St. Joseph Hill Academy
From Wikipedia, the free encyclopedia
St. Joseph Hill Academy is a private all-girls' school in the Arrochar neighborhood of Staten Island, New York. Located on a scenic fourteen acre campus (which coincidentally stands atop a hill, providing views of the Manhattan skyline), the school serves approximately 400 young women in the 9th, 10th, 11th and 12th grades and is accompanied by a coeducational wing for students in pre-K through 8th. Founded and operated by the Daughters of Divine Charity, the school is independent of the Archdiocese of New York. However, a majority of the school population is of the Roman Catholic persuasion.

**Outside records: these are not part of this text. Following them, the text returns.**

Calculated properties

w-boron nitride
functional: rev-vdW-DF2
volume: 5.9 Å³ per atom
experiment: BN (F-43m): volume = 5.91 Å³/atom (diffraction)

Simulation summary

Q: What does r2SCAN give for the S_Al substitutional defect in the Σ11(113)[1-10] STGB of AuCu3-type Al<sub>3</sub>Sc (solute at the most compressed Al site of the GB, 1 atom per 1.11 nm²) (remark: not checked against measurements)?
A: The segregation energy from substitutional solution in the Al<sub>3</sub>Sc bulk (negative when the solute is bound) is -0.45 eV.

The history of the school began in March 1919, with the purchase of the fourteen-acre estate of Mr. William Knauth by Reverend Mother M. Kostka Bauer. In May of that year, the Daughters of Divine Charity arrived on Staten Island and in the fall inaugurated tutoring classes for a group of twenty-five children who had come to them during the summer. These classes led to the institution of the Academy.

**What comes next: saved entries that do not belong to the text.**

Simulation summary

compound & space group & system & method & remark & result & expt. \\
\hline
Ni₂YP₂ & I4/mmm, tetragonal & - & PBE & doubtful: it includes the strain energy of another functional's geometry & ΔE_f -1.03 eV per atom & - \\
ordered PtS₀.₇₅Se₁.₂₅ & P3m1, trigonal & P3m1 ordering, 38% unlike pairs & LDA & - & density of electronic states g(E) within roughly 0.4 eV on either side of the Fermi level 0.242 states/eV per atom & - \\
L10 FeNi & P4/mmm, tetragonal & +1% biaxial strain parallel to (001), zero out-of-plane strain & PBEsol & - & net spin moment 1.60 μB per atom & unstrained Fe0.5Ni0.5 (alloy, Fm-3m): saturation moment per atom = 1.69 μB (experimental value quoted from Swartzendruber et al.) \\
MoZrHf₂N₄ & P-6m2, hexagonal & P-6m2 ordering, 0% unlike pairs & PET-OMAD-S (machine-learned potential) & - & ΔE_f -1.28 eV per atom & - \\
GaCdS₂Cl & P2/m, monoclinic & - & PBE & - & electron effective mass 0.22 mₑ & - \\
Cu₂La₂CaO₆ & I4/mmm, tetragonal & - & revTPSS & doubtful: it includes the strain energy of another functional's geometry & ΔE_f -2.31 eV per atom & - \\
zinc blende GaP & F-43m, cubic & - & GW (G0W0@PBE) & - & calculated minimum vertical band gap 2.716 eV & smallest direct gap = 2.78 eV (E0 end point of the alloy series) \\
Cd2HgS2Se & P3m1 & +1.6% biaxial strain in the (0001) plane & PET-OMAD-S (machine-learned potential) & - & lowest ω_opt(Γ) (< 0 if imaginary) 25.00 cm^-1 & - \\
WTiC & P3m1, trigonal & at a pressure of 2.5 GPa & r²SCAN & - & lowest ω_opt(Γ) (< 0 if imaginary) 182.2 cm^-1 & - \\
Tl₂CaSi₂ & P4mm, tetragonal & - & PBEsol & - & calculated band gap 0.00 eV & - \\
Cu₂AgCo & C2/m, monoclinic & (001) plane strained biaxially by +3% & PBEsol & - & calculated band gap 0.00 eV & - \\
NiMgKO₆I & P312, trigonal & (0001) plane strained biaxially by +3.6% & HSEsol & - & maximum local spin moment 1.712 μB & - \\
shandite-type Sn₂Co₃S₂ & - & (11-20) plane strained biaxially by -2% & PBEsol & - & ε_zz (z normal to the (11-20) plane) 1.766 % & - \\
PbZrBa₂O₆ & P4/mmm, tetragonal & - & vdW-DF-C09 & - & volume 15.4 A^3/atom & - \\
Sr3Ti2SnO9 & P4/mmm & - & rigid-ion Morse (force field) & - & lowest ω_opt(Γ) (< 0 if imaginary) 95.87 cm^-1 & - \\
IrNi2Cu & Pmmm & - & PBE & - & density of electronic states g(E) within roughly 0.4 eV on either side of the Fermi level 1.355 states/eV per atom; electron spin polarization in an energy window around E_F -6.06 %; maximum local spin moment 0.173 μB & - \\
SnWS₄ & P3m1, trigonal & lattice parameters set to WSnSe₄ values & rev-vdW-DF2 & - & density of electronic states g(E) within roughly 0.2 eV on either side of the Fermi level 0.304 states/eV per atom & - \\
Sn₂PdAgAu₄ & R3m, rhombohedral & - & PBEsol & - & calculated band gap 0.00 eV & - \\
Ti₇C₃N₄ & R3m, rhombohedral & (11-20) plane strained biaxially by -1.5% & r²SCAN & - & density of electronic states g(E) within roughly 0.4 eV on either side of the Fermi level 0.301 states/eV per atom; strain energy 8.539 meV per atom; average in-plane stress (tensile positive) -9.659 GPa & - \\
γ-HMnO₂ & P2₁/c, monoclinic & at a pressure of 16 GPa & WC & - & maximum local spin moment 3.288 μB & - \\
In₂GeSiO₇ & Cm, monoclinic & +2.4% biaxial strain parallel to (001), zero out-of-plane strain & PBEsol & - & strain energy 12.02 meV per atom; average in-plane stress (tensile positive) 6.679 GPa & - \\
ordered Ta₀.₇₅Nb₀.₂₅C & Cmmm, orthorhombic & - & MACE-MPA-0 (machine-learned potential) & - & lowest ω_opt(Γ) (< 0 if imaginary) 84.42 cm^-1 & - \\
InLiO₂ & P6₃/mmc, hexagonal & - & LDA & - & lowest ω_opt(Γ) (< 0 if imaginary) -129.1 cm^-1; one-third of the trace of the high-frequency dielectric tensor 3.687 & - \\
TiCoCuAl & Pmmm & - & PBE & - & density of electronic states g(E) within roughly 0.2 eV on either side of the Fermi level 0.799 states/eV per atom; average Fermi velocity 3.211 10⁵ m/s & - \\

In 1999, St. Joseph Hill Academy met the challenge of incorporating technology into education by designing and implementing the WITAC (Women Integrating Technology And Curriculum) program. The program requires that all students purchase laptops (from a common laptop service provider) for use in each of the major curriculum areas. Incoming freshwomen (as the youngest Hilltoppers are called) receive their laptops and care instructions at an event called "Out-of-Box Night" in September each year.

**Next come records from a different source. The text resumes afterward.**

DFT results

Task: estimate the PET-OMAD-S (machine-learned potential) result for MgIn2Te4 [I4/m].
Answer: V/N 33.5 Å³/atom

Q: What does HISS give for Sc3VP4 [P3m1]?
A: The V/N is 17.6 Å³/atom.

Task: estimate the r2SCAN result for MnP-type NiSi (uniaxial strain ∥ [100]: +1%).
Answer: V/N 11.9 Å³/atom
In experiments on unstrained NiSi (Pnma), the volume is 12.10 Å³/atom (diffraction).

Q: What does PET-OMat-S (machine-learned potential) give for Ag4AuSn [C2]?
A: The V/N is 18.7 Å³/atom.

Task: estimate the PBEsol result for Rb2CaSnO4 [P2/m].
Answer: V/N 15.8 Å³/atom

Q: What does r²SCAN+rVV10 give for PtIrSi [P4/nmm]?
A: The V/N is 14.8 Å³/atom.

Q: What does GFN1-xTB (tight binding) give for Ga3Al2P4N [R3m]?
A: The V/N is 20.3 Å³/atom.

Task: estimate the SCAN+rVV10 result for BaAl2O4 [C2] (uniaxial strain ∥ [001]: -1.2%) (remark: doubtful).
Answer: V/N 14.6 Å³/atom
Experimentally, unstrained BaAl2O4 (P6322) has a volume of 14.88 Å³/atom (diffraction).

Q: What does r2SCAN give for chalcopyrite ZnGeAs2 [I-42d] (+2.4% biaxial strain in the (110) plane)?
A: The V/N is 23.4 Å³/atom.
In experiments on unstrained ZnGeAs2 (I-42d), the volume is 22.40 Å³/atom (diffraction).

Task: estimate the PET-MAD-S 1.6 (machine-learned potential) result for Li2AlBSe4 [I-4].
Answer: V/N 20.6 Å³/atom

Q: What does PBEsol give for YGa2Si2 [C2/m] (remark: doubtful)?
A: The V/N is 18.5 Å³/atom.

Task: estimate the HSE12s result for SrZn2GaSi [I4mm] (uniaxial strain ∥ [100]: +2.4%).
Answer: V/N 20.4 Å³/atom

Q: What does HSE03 give for V2Al3Zn3 [C222] (remark: doubtful)?
A: The V/N is 14.8 Å³/atom.

Q: What does r2SCAN give for La2YLuPSbBi2 [Pm]?
A: The V/N is 31.1 Å³/atom.

Q: What does PET-MAD-S 1.6 (machine-learned potential) give for Ga3In2P4Sb [Imm2]?
A: The V/N is 23.9 Å³/atom.

Q: What does SCAN give for TiPtCu2 [P4/mmm]?
A: The V/N is 13.4 Å³/atom.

In September of 2002, another of Hill's technology goals was realized - the installation and completion of a videoconferencing and distance learning center. Short-term, the school will use the center to bring guest-speakers, expert lecturers, and field trips to its students. Long-term, the school intends to form partnerships with other high schools as well as colleges and universities to both provide and receive content and instruction that would otherwise be unavailable to either Hill students or those of Hill's distance learning partners.
St. Joseph Hill Academy High School students also won the 2006 Golden Apple Award sponsored by the New York City Department of Sanitation. They won first prize in the city and the award for the borough of Staten Island. The school's Trashbuster team cleaned up the Staten Island beaches and Clove Lake Park, removed graffiti, and cleared litter in the neighborhood around the school on a regular basis. In addition, the girls planted bulbs and plants throughout the year. The $6,000 prize will be used for beautification and educational purposes.
[edit] Trivia
- The school mascot is the koala. Students, however, are more commonly known as Hilltoppers.
- The school motto is Summum Bonum - the highest good.
- The school uniform has not changed much since its inception. Today, it consists of a postman blue skirt and matching blazer with a white shirt, white stockings, and oxfords or saddle shoes. Black or navy knee-length coats are worn in the winter; and students may only accessorize in white, black, and navy.
- During the school's early years, it was also a boarding school.
- A daughter of June Havoc, and thus niece of Gypsy Rose Lee, was a boarder at the school during the mid-20th century.
- The school's award-winning forensics team has been coached by Sister Raimonde Bartus, F.D.C. for nearly five decades. In 2002, she was inducted into the National Forensic League Hall of Fame.
- For the past twenty-five years, St. Joseph Hill , students have co-coordinated the annual Superdance with brother school Monsignor Farrell High School. The Superdance, a 12-hour event held every March for the Muscular Dystrophy Association, is the nation's leading student fundraiser. The 2008 dance alone raised $210,025. Executives of the student committee appear yearly on Jerry Lewis' Labor Day telethon to present the check.
- St. Joseph Hill Academy got that name from the statue of St. Joseph up at the top of the hill.
- Our beautiful, hilltop, campus was designed by Frederick Law Olmsted, famous for designing 355 school and university campuses and renown for his landscape designs for Central Park, Prospect Park, and Riverside Park to name a few.